Reader-response theory hold that literary texts mean nothing in themselves, that meaning is only a mental construct concocted by the reader. It is a short step from this premise to the argument that the powers that be have had a picnic loading the language with terminology calculated to make you concoct the mental constructs they want you to concoct in order to manipulate your mind.

Recently, I came across a woman at one of our top universities who taught a course in Feminist theory and gave her students F's if they spelled the plural of the female of the species "women" on a test or in a paper. She insisted on "womyn," since the powers that be, at some point far back in the mists of history, had built male primacy into the very language itself by making "women" 60 percent "men." How did the students react? They shrugged. They have long since learned the futility of objecting to Rococo Marxism.
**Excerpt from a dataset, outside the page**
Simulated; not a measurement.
{"formula": "KAgPb2I6", "space_group": "R3", "property": "electric field gradients and quadrupole couplings", "method": {"name": "r²SCAN+rVV10", "program": "dft", "known_error": "In our tests on 74 crystals, 83 quadrupole couplings of various elements lay typically 10% from the measured ones, and within 25% four times in five, though small ones can be far off."}, "notes": ["The gradients are for atoms at rest. Vzz is the tensor's principal value of largest size. A coupling is the size of eQVzz/h, for the isotope's tabulated quadrupole moment Q (Stone, IAEA, INDC(NDS)-0833, 2021). A site's number counts its element's sites in the structure's order.", "Spin–orbit coupling is left out, which can move the gradients at and beside Pb and I. In our tests it moved some heavy elements' by next to nothing, and Bi's in Bi₂Se₃ by over half.", "We haven't compared a gradient at Pb1 and Pb2 with measurement, so the known error doesn't cover it.", "The remaining notes are on the crystal's structure and ground state.", "r²SCAN+rVV10 puts Cu's and Ag's filled d levels too high, so such a compound's gap is typically 1 to 2 eV too narrow, and can close.", "With spin–orbit coupling a gap in r²SCAN+rVV10 is usually too narrow, so it needn't be nearer the real one than the gap without."], "caution": "Some of these results are doubtful; see the notes after them.", "structure": {"cell": {"a": 8.024, "c": 22.103}, "sites": [["K", "3a", 0, 0, 0], ["Ag", "3a", 0, 0, 0.492], ["Pb", "3a", 0, 0, 0.3054], ["Pb", "3a", 0, 0, 0.8142], ["I", "9b", 0.011, 0.3491, 0.2324], ["I", "9b", 0.0211, 0.6426, 0.0721]], "relaxed_in": "r²SCAN+rVV10", "starting_structure": "a calculated one from the Alexandria database"}, "values": {"sites": {"K": {"Vzz_1e21_V_per_m2": 0.34, "asymmetry": 0.0, "isotope": "39K", "quadrupole_coupling_size_MHz": 0.496, "highest_NQR_line_MHz": 0.248}, "Ag": {"Vzz_1e21_V_per_m2": -0.046, "asymmetry": 0.0}, "Pb1": {"Vzz_1e21_V_per_m2": 1.48, "asymmetry": 0.0}, "Pb2": {"Vzz_1e21_V_per_m2": 1.05, "asymmetry": 0.0}, "I1": {"Vzz_1e21_V_per_m2": -24.2, "asymmetry": 0.8, "Vzz_axis": "at 81° to its shortest bond (to Ag)", "isotope": "127I", "quadrupole_coupling_size_MHz": 403, "highest_NQR_line_MHz": 110}, "I2": {"Vzz_1e21_V_per_m2": 25.1, "asymmetry": 0.39, "Vzz_axis": "at 81° to its shortest bond (to Ag)", "isotope": "127I", "quadrupole_coupling_size_MHz": 418, "highest_NQR_line_MHz": 122}}}, "ground_state": {"method": "r²SCAN+rVV10", "program": "dft", "energy_above_hull_meV_per_atom": 51, "magnetic_order": "none"}, "notes_on_the_results": {"notes": ["By Löwdin's projections, I1's p orbital along the axis of Vzz holds 1.92 electrons, and the two across it 1.74 each on average; I2's p orbital along the axis of Vzz holds 1.65 electrons, and the two across it 1.88 each on average. These counts move charge from anions to cations, so they compare only between sites with like neighbours, and to about 0.03 electron. In our tests such counts followed large changes of a gradient, but not always those of about 10%.", "Where the asymmetry is near 1, Vzz's sign and axis say little."]}, "run_times": {"this_property": ["r²SCAN+rVV10 single point with electric field gradients (10 atoms, 100 k-points): 53 s on 4 vCPUs (Intel Xeon).", "r²SCAN+rVV10 single point (10 atoms, 100 k-points): 58 s on 4 vCPUs (Intel Xeon).", "Together these used 7.4 vCPU-minutes."]}}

They just write "womyn" and go about the business of grinding out a credit in the course.

The undisputed queen of feminist theory is Judith Butler, a forty four-year-old Hegel scholar with a Ph.D. from Yale, who is also known as the diva of Queer Studies. She is small and not very prepossessing, but graduate students all over the country say "diva" at the mere mention of her name. A group of them put out a fan magazine called Judy! devoted to chronicling the way she rams home her "performativity" theory of speech and sexual behavior as forms of anarchy.

"All gender roles are an imitation for which there is no original," runs her most famous paradox. She is even more famous for her convoluted Theoryese. In 1998 the journal Philosophy and Literature named her winner of their Bad Writing Contest for a sentence that began "The move from a structuralist account in which capital is understood to structure social relations in relatively homologous ways to a view of hegemony in which power relations are subject to repetition, convergence, and rearticulation....—and went on for fifty-nine words more.

Her zine fans love the insouciant yet erudite way she dismisses such attacks. "Ponderousness," she says, referring to Hegel, "is part of the phenomenological challenge of the text."